L: What has been the most difficult surface to paint with botanical colors?
EG: I wanted to work with a new type of paper, created by a company from Como in Italy, which is made to not kill trees for the production of paper, it’s made with rock and resin. The texture of the paper was very soft, impermeable and indestructible. But I was not able to dye it. Usually with this type of color, synthetic papers can’t be dyed.
L: How do you apply the theory of color or that of emotions to your experiments?
EG: Yes, you could say I apply my knowledge on theory of color in my work, in a way, since I produce palettes of colors according to the local culture. These colors might have a special echo in the lives of the inhabitants of the neighborhood of a city. My work springs from a sensitivity and curiosity towards the surroundings of each project, more than specific theories.
In general, the theory of color is a good base for the projects of color design I do. But the theory of the psychology of color is something I don’t believe in. I wrote my memoirs on this subject when I finished my studies on industrial design. It was then that I asked myself about the notions of color perception and the powers attributed to them sometimes. The translation of waves responsible for the vision of colors between the eye and the brain is an extremely complex phenomenon, just like the brain’s translation of it. We also notice that the establishment of the responsible cones of perception of color in the retina is unique in every individual and that, according to the contexts of life, each one adapts the vision of colors to his or her surroundings.
I thus believe that the perception of colors and their psychology are, without a doubt, marketing creations that try to impose an attitude or emotion on human beings to feel certain impulses. Personally I believe that each one of us creates our own sensibility to colors according to the context of our life.
L: What’s your favorite color?
EG: Klein blue.
L: What are the advantages of botanical colors over synthetic ones?
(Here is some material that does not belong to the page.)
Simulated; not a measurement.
{"series": "The residual resistivity of Al3Ir (space group P6_3/mmc) as it loses its order", "what_changes": "the long-range chemical order, and lastly the lattice", "about": "These values are gathered from the members' own records, and the series may have further members that aren't given here. A pair of members is compared in the methods that have both. The methods disagree on it if two put it in opposite orders, each by more than any stated margin, and it's otherwise too close to tell if one is within that margin. Signs are counted likewise. A percentage is null where the mean size is within the margin. Agreement between methods doesn't show that they're right.", "quantities": [{"quantity": "the residual resistivity, in µΩ·cm", "methods_and_checks": [{"for": ["an order of 0.75", "an order of 0.00"], "about": "The Kubo–Greenwood formula on plane-wave DFT in VASP, with our own extrapolation from an added scattering rate η to none, in three random supercells of about 200 sites, with their atoms at rest after relaxations by a learned potential and then PBEsol. The cells' scatter leaves a value unsure by several per cent or more, in all the methods alike, so close members' order is unsure. We didn't calculate whether a crystal would hold so much disorder. We compared about 250 of our results with about 3 defects for each 100 sites, in PBEsol, with the dilute limit by another method and program, which they needn't match exactly. In hosts with ample carriers, 186 defects with no spin gave a median of 0.97 times that limit, with four fifths between 0.67 and 1.26 times, and all between 0.3 and 2.5. Another 26 weak scatterers, whose limit is under 5 µΩ·cm, gave 0.8 to 2.3 times, and seven with moments 0.9 to 1.5. In semimetals and other hosts with few carriers, 30 gave 0.2 to 3.4 times. That leaves out the cases that we call unresolved, and no larger amount was compared. The functionals share these errors, so their spread is no bound on them. Its check against measurements still lacks three alloys of nickel. On the other 18 crystals, with 2 to 26% of vacancies or solutes, r²SCAN was off by a factor of 1.33 on average, where our limit for passing is 1.35. It gave 0.6 to 1.3 times the measured value, but 3.5 times for one nitride whose perfect crystal is unstable. It put in the right order all nine pairs that differ only in amount, and whose measured values differ by over 20%. None had interstitials or exchanged atoms, and none was of NiAl, TiN, Ru, Mo, Rh or Ir."}, {"for": ["amorphous"], "about": "The Kubo–Greenwood formula on plane-wave DFT in VASP, with our own extrapolation from an added scattering rate η to none, in three glasses of about 140 atoms that a learned potential quenched, with their atoms at rest after relaxations by a learned potential and then PBEsol. The cells' scatter leaves a value unsure by several per cent or more, in all the methods alike, so close members' order is unsure. We haven't tested the size of the glass's cell, or the speed of its quench. This method missed its lab check on glasses. r²SCAN (or PBEsol, for one with moments) was off by a factor of 1.5 on average, where our limit for passing is 1.35, against the measured resistivities of 14 amorphous alloys of transition metals with Si, Al or N. It was too low for 12 of them, and sevenfold too low for the richest in Si. It also put two of Ti with Si in the wrong order, among three pairs that differ only in composition. All were of two elements, only one had N, and none had Cu, Ru, Rh, Ir, B, C, O or two transition metals."}], "members": [{"member": "an order of 0.75", "note": "Even with no defects, the shaken crystal's atoms ended 0.17 Å (rms) from the sites that another functional gave, so the host is unstable, or its structure depends on the functional. Its own distortion is in these values and in the perfect crystal's. In the relaxation up to 14% of a cell's atoms on sites moved by over 0.6 Å, so the lattice has partly rebuilt itself, and the name says only how it began.", "r²SCAN": 226.0, "PBEsol": 208.0, "LDA": 205.0}, {"member": "an order of 0.00", "note": "Even with no defects, the shaken crystal's atoms ended 0.17 Å (rms) from the sites that another functional gave, so the host is unstable, or its structure depends on the functional. Its own distortion is in these values and in the perfect crystal's. In the relaxation up to 66% of a cell's atoms on sites moved by over 0.6 Å, so the lattice has partly rebuilt itself, and the name says only how it began. A cell changed its shape by 4%, which a film's surroundings might not allow. A relaxation stopped early, with forces of up to 0.59 eV/Å and pressures of up to 0.8 GPa.", "r²SCAN": 206.0, "PBEsol": 195.0, "LDA": 194.0}, {"member": "amorphous", "r²SCAN": 225.0, "PBEsol": 212.0, "LDA": 210.0}], "agreement": {"margin": 2.0, "all methods": {"on_each_member's_sign": {"agree": 3, "disagree": 0}, "on_each_pair's_order": {"agree": 2, "disagree": 0, "too_close_to_tell": 1}}, "PBEsol against r²SCAN": {"on_each_member's_sign": {"agree": 3, "disagree": 0}, "on_each_pair's_order": {"agree": 2, "disagree": 0, "too_close_to_tell": 1}, "mean_difference": -14.0, "mean_absolute_difference_as_percent_of_the_mean_size": 6.4, "mean_absolute_difference_in_changes_between_members_as_percent_of_their_mean_size": 35.0}, "LDA against r²SCAN": {"on_each_member's_sign": {"agree": 3, "disagree": 0}, "on_each_pair's_order": {"agree": 2, "disagree": 0, "too_close_to_tell": 1}, "mean_difference": -16.0, "mean_absolute_difference_as_percent_of_the_mean_size": 7.3, "mean_absolute_difference_in_changes_between_members_as_percent_of_their_mean_size": 45.0}}}]}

EG: Botanicals don’t pollute. In the production and application, only natural products are used and when recycled, no damaging emanations are produced. Hence, botanical colors have low impact in their creating process.
Botanical colors are local and seasonal: they depend on the time of year and the city they are made in. This way they reconnect people with a closer and more real production. In addition, they are bright colors and make aging perceptible due to the use of the object; they transmit a message regarding the current world of consumption.
Lastly, my project, Botanic Color LAB, translates to an endless search for existing natural resources that we can reuse.